The Accused (1988) – Oh, Jodie Foster, sweetie, you’ve got to stop this. You’re an excellent actor, and I’ve never seen you turn in a performance that was anything less than stellar. So why do you insist on making bad movies?
The Mark of Zorro (1940) – Once upon a time, California was populated by a mythical race of Mexicans and Spaniards. I know some of you may say they’re not mythical, but if that were the case, wouldn’t they have gotten at least one to appear in this movie?
Vertigo (1958) – The longest, most boring episode of Law & Order. Turns out Internal Affairs had the crown jewels the whole time.
Hustle & Flow (2005) – Either I just don’t get it, or the guy at Gamestop (where I bought this in bulk for about $5) doesn’t get it. Sure Terrence Howard is a good actor, but the church scene isn’t the finest scene I’ve ever seen. It’s not even the finest acting I’ve seen all week. It’s not even Terrence Howard’s finest scene. But apparently, it made Gamestop Guy cream his pants with artistic vision.
His Girl Friday (1940) – A couple of nobodies doing their best Hepburn-Tracy impersonation. They do swell.
One of these days, I oughta’ find me a fast-talkin’ dame who’ll make jokes from the 1930s.
Cleopatra (1963) – Seriously, guys, if I’m going to sit through a four-hour, Eropean-release version of one of history’s great romances, I expect to see some nudity, and I do not count the accidental glimpse of Richard Burton’s upper thigh under the little man skirt he wore.
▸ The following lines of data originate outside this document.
DFT results

Ge8SiC7 [P3m1]; GFN1-xTB (tight binding) (remark: doubtful: it relaxed to a cell whose proportions differ from the given one's by over 8%); density of states within about 0.4 eV of the Fermi energy 0.250 states/eV per atom
As4 Ga1 In5 P2 [P4mm, No. 99], under 3 GPa pressure; PBEsol; density of states within about 0.4 eV of the Fermi energy 0.462 states/eV per atom
Cr-Cu compound CrCu₃ [I4/mmm, No. 139]; HSE06; density of states within about 0.4 eV of the Fermi energy 0.219 states/eV per atom; highest phonon frequency at q = 0 for the cell used in the calculation 246.5 cm-1; largest single-site spin moment (m_max) 3.867 μ_B
manganese hafnium zirconium sulfide (Mn₂HfZr₂S₈) [C2/m, No. 12]; LDA (VWN); density of states within about 0.4 eV of the Fermi energy 0.285 states/eV per atom; spin polarisation near the Fermi level -0.26 %; largest single-site spin moment (m_max) 3.902 μ_B
vanadium molybdenum niobium oxide (VMo₂NbO₈) [P2/m, No. 10], (100)-plane biaxial strain: +1%; r2SCAN; density of states within about 0.4 eV of the Fermi energy 0.598 states/eV per atom; E(ε) − E(0) 1.765 meV atom⁻¹; average in-plane stress (tensile positive) 2.776 GPa
Mn-Fe-Pt-Ni compound MnFePtNi₉ [P4mm, No. 99], (001)-plane biaxial strain: -2.4%; PBEsol; density of states within about 0.4 eV of the Fermi energy 1.202 states/eV per atom; spin polarisation near the Fermi level -26.83 %; largest single-site spin moment (m_max) 3.128 μ_B; E(ε) − E(0) 12.13 meV atom⁻¹; average in-plane stress (tensile positive) -7.798 GPa
LaY2O4 [Cmcm], +1.5% biaxial strain in the (001) plane; HISS (remark: doubtful: the average over energy may be far from the value at the Fermi level itself, and can even change the other way); density of states within about 0.4 eV of the Fermi energy 0.140 states/eV per atom
tantalum niobium molybdenum sulfide (TaNb₂MoS₈) [Pmm2, No. 25], +1% [100] uniaxial strain; GFN1-xTB (tight binding) (remark: doubtful: this method may have relaxed the cell to another structure than the given one); density of states within about 0.4 eV of the Fermi energy 0.717 states/eV per atom; σ_uniaxial (tensile > 0) 1.112 GPa
Cr2 Ir1 O8 P1 [Cmmm, No. 65]; PBEsol; density of states within about 0.4 eV of the Fermi energy 0.287 states/eV per atom; spin polarisation near the Fermi level 77.40 %; largest single-site spin moment (m_max) 2.272 μ_B
Ti-Mo-Cu compound Ti₆MoCu [Cmmm, No. 65]; PBEsol (remark: doubtful: it relaxed to a cell whose proportions differ from the given one's by over 8%); density of states within about 0.4 eV of the Fermi energy 1.296 states/eV per atom; energy relative to the ordered I4/mmm structure -2.409 meV atom⁻¹
As1 In2 P1 [Imm2, No. 44]; HSE06; density of states within about 0.4 eV of the Fermi energy 0.415 states/eV per atom
As1 Sb2 Se1 Y4 [P2/m, No. 10]; r2SCAN; density of states within about 0.4 eV of the Fermi energy 0.254 states/eV per atom
Ta-Al compound Ta₅Al₆ [Cmmm, No. 65]; r2SCAN-L; density of states within about 0.4 eV of the Fermi energy 0.504 states/eV per atom
As [Pm-3m]; rev-vdW-DF2; density of states within about 0.4 eV of the Fermi energy 0.340 states/eV per atom; Hill shear modulus 28.14 GPa; Hill-averaged Young's modulus 75.60 GPa; νH 0.343; vs lab value: As (R-3m): Young's modulus 75.8 GPa
Ta-W-Mo compound TaW₂Mo₅ [P4₂/mmc, No. 131]; TPSS; density of states within about 0.4 eV of the Fermi energy 0.491 states/eV per atom; energy relative to the ordered I4/mmm structure -0.091 meV atom⁻¹
hafnium titanium tin selenide (HfTiSn₂Se₈) [P1̄, No. 2]; r2SCAN+D3(BJ) (remark: doubtful: the average over energy may be far from the value at the Fermi level itself, and can even change the other way); density of states within about 0.4 eV of the Fermi energy 0.264 states/eV per atom
titanium aluminum oxide (TiAlO₃) [Pnma, No. 62], +1.5% [010] uniaxial strain; PBEsol; density of states within about 0.4 eV of the Fermi energy 0.426 states/eV per atom; spin polarisation near the Fermi level 97.31 %; largest single-site spin moment (m_max) 0.903 μ_B; E(ε) − E(0) 0.871 meV atom⁻¹; σ_uniaxial (tensile > 0) 2.301 GPa
calcium tungsten nitride (Ca₃W₂N₆) [I4/mmm, No. 139]; SCAN; density of states within about 0.4 eV of the Fermi energy 0.082 states/eV per atom
yttrium gallium selenide (Y₃GaSe₂) [C2/c, No. 15]; MGGAC; density of states within about 0.4 eV of the Fermi energy 0.276 states/eV per atom
YMn3Zn9 [C2/m]; PBEsol (remark: not the ground state); density of states within about 0.4 eV of the Fermi energy 0.691 states/eV per atom; spin polarisation near the Fermi level -30.30 %; largest single-site spin moment (m_max) 2.776 μ_B
uranium rhenium boride (UReB₄) [Cmmm, No. 65]; HSE06; density of states within about 0.4 eV of the Fermi energy 0.398 states/eV per atom
Pb2Si11C [Imm2]; r2SCAN; density of states within about 0.4 eV of the Fermi energy 0.165 states/eV per atom
neptunium nickel germanide (NpNi₂Ge₂) [P4/mmm, No. 123], +0.5% [001] uniaxial strain; r2SCAN; density of states within about 0.4 eV of the Fermi energy 1.102 states/eV per atom; largest single-site spin moment (m_max) 3.590 μ_B; E(ε) − E(0) 0.218 meV atom⁻¹; σ_uniaxial (tensile > 0) 0.517 GPa
Ta3Nb2Fe [Cmmm], spins alternating (001) planes; HSE06; density of states within about 0.4 eV of the Fermi energy 0.877 states/eV per atom; largest single-site spin moment (m_max) 2.858 μ_B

At this point, I’d settle for some Liz Taylor side-boob action.
300 (2006) – When you’re the queen of Sparta, you can get away with pretty much anything, just as long as you only barely wear your clothes.
Monster (2003) – I never realized what a hardship it was to be a serial killer. I want you all to turn to the serial killer next to you (or behind you) and give them a hug–thank them for all the hard work they do to keep our streets free of citizens.
Zodiac (2007) – Great. Thanks, movie. Now I’m afraid of animal crackers.
Job well done, though. I was scared enough by this movie that I really really didn’t want to do anything about the guy who went to see Zodiac alone and started to snore behind me.